Its learning language has begun.
Probably the first language it hears, aside from, "It's a girl," or "It's a boy," are "My God, what a beautiful baby."
It is not yet capable of giving meaning to these words.
In the initial stages of learning words, as the child is nurtured, it responds much the same as a dog or cat will to sounds, sensing no denotative meaning, related to its perceived aura of pleasantness.
The repetitive pleasing experience stimulates a process of imitating the sounds.
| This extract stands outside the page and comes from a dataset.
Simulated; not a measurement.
{"formula": "RaBrF", "space_group": "P4/nmm", "property": "Bader charges", "method": {"name": "r²SCAN+rVV10, with Bader's analysis of the density", "program": "our DFT code", "known_error": "In our tests on over 100 crystals, our DFT code's and VASP's mean charges of an element differed by 0.01 e in the median, and by about 0.3 e at most, in perchlorates, where our DFT code's match a calculation with all the electrons."}, "notes": ["A Bader charge is not an oxidation state: in a salt it's usually smaller, and in an alloy it also counts how the atoms share the space.", "Our own script averages the atoms' charges, and gives any maximum of the density on a bond between two like atoms of a non-metal or metalloid to those atoms.", "The values leave out spin–orbit coupling.", "The remaining notes are on the crystal's structure and ground state.", "Nearly all the compounds of Ra from which the hull is built are copies of like elements' compounds, so a missing competing phase is likelier than usual.", "The gap of a halide in r²SCAN+rVV10 is typically 25 to 35% too narrow, by our tests.", "With spin–orbit coupling a gap in r²SCAN+rVV10 is usually too narrow, so it needn't be nearer the real one than the gap without."], "structure": {"origin_choice": 2, "cell": {"a": 4.645, "c": 7.5}, "sites": [["Ra", "2c", 0.25, 0.25, 0.1925], ["Br", "2c", 0.25, 0.25, 0.6537], ["F", "2a", 0.75, 0.25, 0]], "relaxed_in": "r²SCAN+rVV10", "starting_structure": "a guess, made by putting other elements into another crystal's structure, with its cell estimated from like compounds, by learned potentials and a fit to DFT's volumes"}, "values": {"mean_charges_e": {"Ra": 1.67, "Br": -0.8, "F": -0.87}, "mean_basin_volumes_Å3": {"Ra": 28.3, "Br": 37.9, "F": 14.7}}, "ground_state": {"method": "r²SCAN+rVV10", "program": "our DFT code", "energy_above_hull_meV_per_atom": 0, "magnetic_order": "none"}, "run_times": {"this_property": ["Our DFT code, r²SCAN+rVV10 single point with Bader charges (6 atoms, 256 k-points): 25 s on 4 vCPUs (Intel Xeon)."]}}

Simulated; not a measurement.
{"property": "capture of carriers at a defect's level", "host": "monoclinic HfO₂", "formula": "HfO2", "space_group": "P2_1/c", "defect": "Sn on a site of Hf next to a vacancy of O", "symbol": "Sn_Hf–v_O", "level": "(+1/0)", "lies_on": "site 2 of O's 2 kinds (3 Hf at a mean 2.08 Å in the crystal)", "series": ["Capture at the levels of Sn_Hf–v_O in monoclinic HfO₂", "Capture at the (+1/0) level of Sn_Hf in monoclinic HfO₂, alone and with a neighbouring defect", "Capture at the (+1/0) level of v_O in monoclinic HfO₂, alone and with a neighbouring defect"], "method": "Every value is calculated by DFT, and not measured, in our plane-wave PAW DFT code. Each is under its method's name: the screened hybrid HSE06; DD-r²SCAN, which is r²SCAN with a share of 1/ε∞ = 0.22 of unscreened exact exchange; the middle-range hybrid HISS; or plain r²SCAN, whose gap is too narrow. The cell has 144 sites, on r²SCAN's lattice, with one mean-value k-point and smooth cutoffs centred on 510 eV (HSE06 and HISS) and 540 eV (DD-r²SCAN and r²SCAN). Each charge's start came from a search of many sites, shapes and spins in r²SCAN and HSE06, on an earlier build. HSE06 relaxed those starts. To find two states that a downhill path joins, one charge's structure is then given the other charge and relaxed. Each method relaxed both states at those spins, and followed each along the line through the minima, with closed shells kept unpolarised. Lower electronic states were searched for at both minima's structures, and not at the other points. The points take a looser SCF tolerance than the default, which moved a test's energy by under 0.2 meV. Where the carrier leaves its orbital on the defect, the difference of the two curves is extended as a straight line. Levels have Kumagai and Oba's correction (Phys. Rev. B 89, 195205), and count from that method's own band edges. The ions beyond the cell are added, as a second vibration that a point charge displaces, to the relaxation energies, Huang–Rhys factors, light, barriers and cross-sections. Cross-sections follow Alkauskas, Yan and Van de Walle (Phys. Rev. B 90, 075202), on each method's anharmonic curves. All take HSE06's electron–phonon coupling with the bands within 26 meV of the edge, uncorrected for the cell's charge, and a point charge's Sommerfeld factor at HSE06's harmonic mean mass. That analysis is by our own code. There is no spin–orbit coupling, dispersion term, vibrational entropy or narrowing of the gap by vibrations.", "lab_check": {"result": "This kind missed most of the marks that were set before it was compared with measurements. Only its levels passed. The figures are HSE06's, mostly for Si, Ge and GaN, and no gate oxide or silicon nitride was checked.", "levels": "Passed in HSE06 and DD-r²SCAN, and missed in the other two. 55 of 57 were found, and missed by 0.13 eV on average (10% of the gap), and by up to 0.67. DD-r²SCAN's missed by 0.13, HISS's by 0.18 and r²SCAN's by 0.28. Differences within a host missed by 0.14 eV, which is 90% of their mean size, though those over 0.2 eV had the right sign in 93% of pairs. The only three in oxides (Ga₂O₃ and ZnO) were all about 0.4 eV too shallow (34 to 71% of their depth). HSE06's gaps of GaN and AlN are 8% too narrow, and the other hybrids' 5 to 16% too wide. Oxides' gaps may be further off.", "relaxation_energies": "Missed. 20 were too large by 0.17 eV on average (53% of the measured mean), as an offset and not a factor, and the other hybrids' were larger still. In GaN about 0.07 eV of that comes from how the measured ones are defined. Changes within a host were good to 28%, and those over 0.1 eV had the right sign in 96% of pairs. Ten phonon energies were 37% too low, largely as they leave out the ions beyond the cell.", "light": "Missed. All 16 energies were too low, by 0.45 eV on average (17%; DD-r²SCAN's missed by 12% and HISS's by 11%) and by up to 1.3 in ZnO, though changes over 0.2 eV within a host all had the right sign. Ten widths in GaN were within 11% on average, but their order was unreliable.", "cross_sections": "Missed badly. 30 of 44 got a value. The 16 that release under three times their relaxation energy were off by a median factor of 10, and by up to 10⁵. The other 14 were off by a median factor of about 6,000, and by up to 10¹⁰ or more, nearly all too low, as were all 7 at attractive centres.", "barriers": "Missed. The cross-sections' own had a value for only 11, which missed by 0.02 eV on average, or as much as their size. Of the 16 classical barriers on the curves, 8 were under 0.1 eV, and the rest were 0.12 to 2.3 eV. So a high barrier or a small cross-section here doesn't show that the real capture is slow."}, "known_error": "A random sample, of 69 levels of 25 defects, was repeated in HSE06 in a cell about twice as large, at one k-point. In gaps over 2 eV the levels moved by 0.3% of the gap on average, the relaxation energies by 1.5% of their mean and the barriers by 5% of theirs. In narrower gaps those were 1.3%, 7% and 27%, the last mostly in a few cases. Cross-sections typically moved under twofold, but at worst by over 10⁵ (in Ge). Searching 26 crossings in all coordinates changed their barriers by about 20% of their mean, and lowered 5 by over 0.1 eV. In a small cell, VASP's HSE06 repeated 172 sums of the two relaxation energies to 0.3% of their mean in the wider gaps, and to 0.5% in the narrower. In one more it ended in another electronic state, and was 55% higher. Searching 61 defects again, with three times the random moves, found a lower state at 7 of their 183 stable charges (4%).", "definitions": "Q is the mass-weighted distance along the straight line from the higher charge's minimum (x = 0) to the lower's (x = 1). A charge's relaxation energy is its energy at the other's structure above its own minimum. Its phonon energy is from the cell's curvature along Q about that minimum, and its Huang–Rhys factor counts the phonons in its relaxation. A barrier on the curves is the least classical energy at which the two states meet, with the carrier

It is only later that the conditioned association of sounds to physical objects evolves into a denotative "meaning" of those objects.
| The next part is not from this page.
site, and one O atom has moved 1.6 Å towards the defect's site. At a charge of +5, it has 3 O at 1.37 Å, where O had 1 Ti at 1.76 Å (of which 1 Ti is now 3.33 Å away), and lies 2.4 Å off the site, and 2 O atoms have moved 0.8 to 0.9 Å towards the defect's site.", "At a charge of +1 it can rearrange, but the best such structure that was found misses being stable by 0.20 eV where it comes nearest: it has 1 O at 1.34 Å, where O had 1 Ti at 1.76 Å (of which 1 Ti is now 2.11 Å away), and lies 0.3 Å off the site, and one O atom has moved 1.2 Å towards the defect's site.", "The defect's own relaxation in DD-RSH-CAM gained 0.36 eV at +5, 0.30 eV at +4, 0.30 eV at +3, 0.15 eV at +2, 0.28 eV at +1, 0.09 eV at 0, 0.08 eV at −1, 0.25 eV at −2 and 0.35 eV at −3.", "The following capture's numbers are only for information, and aren't settled, since one of its two states isn't counted as stable. At a charge of −2 the defect can capture a hole from the valence-band top, which frees 3.82 eV. The atoms then move, by 1.4 amu^½ Å in mass-weighted distance, and give 0.79 eV to phonons, so the emission peaks at 3.03 eV. Of that relaxation, 0.34 eV is the correction for the cell's size, mostly for the ions' polarisation beyond it. The motion and its forces are only those within the cell. By the forces that set off that motion, the phonons' mean energy is 77 meV, and so the Huang–Rhys factor is 10. That makes the band 0.58 eV wide at half its height in the cold, and 0.61 eV at 300 K. The two states' parabolas cross 2.9 eV up, which is the classical barrier to capture without light. Any error in DD-RSH-CAM's gap passes into these energies. This capture is at the level (−1/−2), 3.82 eV above the valence-band top and 0.54 eV below the conduction-band bottom. That isn't among the levels above, since the state at a charge of −1 misses being stable by 0.14 eV where it comes nearest. In that state, with two unpaired electrons and 40% of the atoms' spin on one B, it has 2 Ti at 2.08 to 2.18 Å and 4 Ba at 2.83 to 2.89 Å, where O had 2 Ti at 1.76 to 2.36 Å and 4 Ba at 2.82 Å.", "That near the conduction-band bottom, and at so high a charge, (−2/−3) may not lie in the gap at all, given the error of the correction for the cell's size. At a charge of +5 the correction for the cell's size is 0.0 eV. It takes the charge as a point, and hasn't been tested here at so high a charge, so what rests on that state is less sure than usual.", "These further numbers aren't settled. By DD-RSH-CAM's own states, at +5, +4, +3, +2, +1, 0, −1, −2 and −3, (+5/+4) lies 0.94 eV inside the conduction band.", "Each charge's spin was chosen at a k-point that splits degenerate levels, and in PBEsol unless another came close there, so a higher one may be the true one."]}, "run_times": ["HSE06 single point, with a search for lower states, in our DFT code (60 atoms): 375 s on 8 vCPUs (Intel Xeon).", "HSE06 relaxation, with a search for lower states, in our DFT code, 11 runs (60 atoms): 280 to 5,030 s each on 8 vCPUs (AMD EPYC, Intel Xeon).", "HSE06 band edges of the host in our DFT code (5 atoms): 8 s on 16 vCPUs (AMD EPYC).", "DD-RSH-CAM single point, with a search for lower states, in our DFT code, 2 runs (60 atoms): 703 to 1,383 s each on 8 vCPUs (Intel Xeon).", "DD-RSH-CAM relaxation, with a search for lower states, in our DFT code, 11 runs (60 atoms): 461 to 6,295 s each on 8 vCPUs (AMD EPYC, Intel Xeon).", "DD-RSH-CAM band edges of the host in our DFT code (5 atoms): 9 s on 16 vCPUs (AMD EPYC).", "HSE06 single point of a reference in our DFT code, 2 runs (2 to 12 atoms): 10 to 20 s each on 8 vCPUs (AMD EPYC).", "r²SCAN single point, with a search for lower states, in our DFT code, 4 runs (60 atoms): 35 to 517 s each on 8 vCPUs (AMD EPYC, Intel Xeon).", "r²SCAN single point of a reference in our DFT code, 2 runs (2 to 12 atoms): 4 to 9 s each on 8 vCPUs (AMD EPYC).", "G₀W₀ of the host in our DFT code (5 atoms): 9 s on 16 vCPUs (AMD EPYC).", "G₀W₀ of a doped supercell in our DFT code (60 atoms): 161 s on 16 vCPUs (Intel Xeon)."]}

This process, of learning to use words and forming them into sentences as the relationship of words to other words is experienced, continues as the meanings that the child's parents and its society wish it to attach to the words it will use the rest of its life.
Ever has it been the case as its grandparents gave those meanings to its parents and so on retroactively to the "first" grunting parents who thought that every twirl of each individual leaf on trees was caused by some invisible supernatural spirit.
Only the evolution of language, acceptance of diverse interpretations, "educational" processes, and one's own creative experiences, interfere with those inherited meanings.
To the degree that those are lacking (and even when they are not), to that degree we continue to use, to put a twist on Socrates, unexamined language.
Few of us give thought to the sources of the meanings we give to the words we use.
We inherited most of them from our ancestors.
We, in turn, like parrots, continue unthinkingly to use their language.
Consider this: Dogs, lower animals, make sounds, but cannot make sounds about their sounds; e.g.; dogs do not bark about their barking.
Lower animals are aware of their immediate environment, but not of the mental activity going on in their minds, i.e., their mental experiences.
To the extent that we make sounds and/or symbols and are not aware of the meanings or the truth values attached to them, our behavior is little more than that of lower animals.
Language can work to our advantage or to our disadvantage.
Abused, it is our enemy.
Used with care, it is our friend.
Which it will be depends upon one's attitude about language.
If we accept language at face value without having acquired an inquiring attitude about how it can help and how it can harm, we are doomed to be victims of those who choose to use it for their own advantage.